_Text passage:_
XML.com: XML From the Inside Out

XML.comWebServices.XML.comO'Reilly Networkoreilly.com
  Articles | Weblogs | Newsletter | Safari Bookshelf
advertisement

Subject: Wrong Assumptions, Wrong Facts, Wrong Conclusions
Date: 2004-07-23 01:02:14
From: rjelliffe

This article is 100% upside down.


It is not XML that has failed, it is that the encoding declarations on text/* has failed: both for the practical reason that browser vendors do not respect it (they variously use guesswork, hard-coded settings, selection from the last few encodings encountered, defaults and protocol settings\) and for the reason that APIs that generate text/* do not integrate into web browsers (e.g. to produce the necessary local config file for Apache that would tell it what encoding label to use.)


That text/* was unworkable in this regard is not news: in fact, it was the reason that XML had to introduce its own mechanism in the first place. When I proposed the encoding algorthm for XML, this was one of the problems we were trying to fix.

_Work task:_ According to the forum message on XML and encoding declarations, what does its writer say has failed, rather than XML?

_Given data:_
First-principles data

| Compound | Symmetry | System | Theory | Remark | Result |
|---|---|---|---|---|---|
| WO3 | Pm-3m | +4.5% shear strain between [001] and [110] | HSE06 | - | mean nearest-neighbor separation 1.892 Å; shortest O–X distance (X in the first shell) 1.891 Å; distance from O to its farthest first-shell neighbor 1.892 Å |
| Ta3Nb2 | R-3m | with the lattice vectors of Ta3Mo2 | r2SCAN | - | mean nearest-neighbor separation 2.763 Å; average Nb-site bond length (8 nearest neighbors) 2.787 Å |
| Al2BP3 | I-4m2 | +4.5% shear deformation between [001] and [110] | r2SCAN | - | mean nearest-neighbor separation 2.191 Å; shortest Al–X distance (X in the first shell) 2.302 Å; distance from Al to its farthest first-shell neighbor 2.345 Å |
| Sc4Sb2AsTe | Cmmm | with the lattice vectors of Sc4Bi2AsTe | PBEsol | - | mean nearest-neighbor separation 2.827 Å; average Sb-site bond length (6 nearest neighbors) 2.896 Å |
| InScMo2O8 | P-3m1 | with the lattice vectors of InAlMo2O8 | r2SCAN | - | mean nearest-neighbor separation 1.860 Å; average Sc-site bond length (6 nearest neighbors) 2.048 Å |
| GeS2 | I-42d | +2.4% biaxial strain in the (110) plane, other dimensions held | HSE06 | - | mean nearest-neighbor separation 2.234 Å; shortest Ge–X distance (X in the first shell) 2.234 Å; distance from Ge to its farthest first-shell neighbor 2.235 Å |
| CaSnS2 | P21/m | on the lattice of SrSnS2 | PBEsol | - | mean nearest-neighbor separation 2.766 Å; average Ca-site bond length (6 nearest neighbors) 2.911 Å |
| Ti3VC2As2 | P3m1 | with the lattice vectors of Ti3VC2Sb2 | r2SCAN | - | mean nearest-neighbor separation 2.321 Å; As-site bond distance averaged over the first neighbor shell 2.943 Å |
| Y10PN | P2/m | +3% biaxial strain in the (001) plane, other dimensions held | r2SCAN | - | mean nearest-neighbor separation 3.074 Å; shortest Y–X distance (X in the first shell) 2.465 Å; distance from Y to its farthest first-shell neighbor 3.958 Å |
| GdFe2Si2 | I4/mmm | on the lattice of LaFe2Si2 | PBEsol | - | mean nearest-neighbor separation 2.451 Å; average Gd-site bond length (18 nearest neighbors) 3.196 Å |
| RuSbTe | P21/c | with the lattice vectors of RuAsTe | r2SCAN | - | mean nearest-neighbor separation 2.517 Å; average Sb-site bond length (4 nearest neighbors) 2.574 Å |
| Al3PAs2 | Imm2 | +3% equibiaxial strain in (001), other strain components zero | r2SCAN | - | mean nearest-neighbor separation 2.448 Å; shortest P–X distance (X in the first shell) 2.419 Å; distance from P to its farthest first-shell neighbor 2.442 Å |
| GaSb | R-3m | uniaxial strain ∥ [0001]: +2%, transverse dimensions constant | r2SCAN | - | mean nearest-neighbor separation 2.589 Å; shortest Ga–X distance (X in the first shell) 2.498 Å; distance from Ga to its farthest first-shell neighbor 2.681 Å |
| ZnAu2Al | P63/mmc | with the lattice vectors of MgAu2Al | r2SCAN | - | mean nearest-neighbor separation 2.697 Å; average Zn-site bond length (8 nearest neighbors) 2.893 Å |
| FeF4 | Cmmm | +1.5% uniaxial strain along [100], other dimensions held | r2SCAN+rVV10 | not the ground state | mean nearest-neighbor separation 1.795 Å; shortest F–X distance (X in the first shell) 1.703 Å; distance from F to its farthest first-shell neighbor 1.934 Å |
| In2Al2N3P | Pmm2 | on the lattice of Ga2Al2N3P | r2SCAN | - | mean nearest-neighbor separation 1.960 Å; average In-site bond length (3 nearest neighbors) 2.083 Å |
| B2PAs | P-4m2 | +1.5% shear deformation between [100] and [001] | r2SCAN | - | mean nearest-neighbor separation 1.993 Å; shortest As–X distance (X in the first shell) 2.043 Å; distance from As to its farthest first-shell neighbor 2.062 Å |
| CsLi2P | R-3m | on the lattice of CsLi2As | PBEsol | - | mean nearest-neighbor separation 2.768 Å; average P-site bond length (6 nearest neighbors) 2.587 Å |
| γ-MoC | P-6m2 | +3% biaxial strain in the (10-10) plane, other dimensions held | r2SCAN | - | mean nearest-neighbor separation 2.226 Å; shortest Mo–X distance (X in the first shell) 2.226 Å; distance from Mo to its farthest first-shell neighbor 2.247 Å |
| NbP4 | C2/c | with the lattice vectors of MoP4 | PBEsol | - | mean nearest-neighbor separation 2.223 Å; average Nb-site bond length (6 nearest neighbors) 2.438 Å |
| PdPbF6 | R-3 | +2% equibiaxial strain in (0001), other strain components zero | r2SCAN | - | mean nearest-neighbor separation 1.987 Å; shortest Pb–X distance (X in the first shell) 2.458 Å; distance from Pb to its farthest first-shell neighbor 2.458 Å |
| Zn2PbO4 | Fd-3m | with the lattice vectors of Ni2PbO4 | r2SCAN | - | mean nearest-neighbor separation 2.064 Å; average Zn-site bond length (6 nearest neighbors) 2.069 Å |
| Mg2SiO4 | P-3m1 | +1.5% equibiaxial strain in (0001), other strain components zero | r2SCAN | - | mean nearest-neighbor separation 1.777 Å; shortest Si–X distance (X in the first shell) 1.620 Å; distance from Si to its farthest first-shell neighbor 1.660 Å |
| Li2ThSnSe4 | P2/m | -3% equibiaxial strain in (001), other strain components zero | r2SCAN | - | mean nearest-neighbor separation 2.827 Å; shortest Li–X distance (X in the first shell) 2.785 Å; distance from Li to its farthest first-shell neighbor 2.866 Å |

_Reply:_ The encoding declarations on text/*.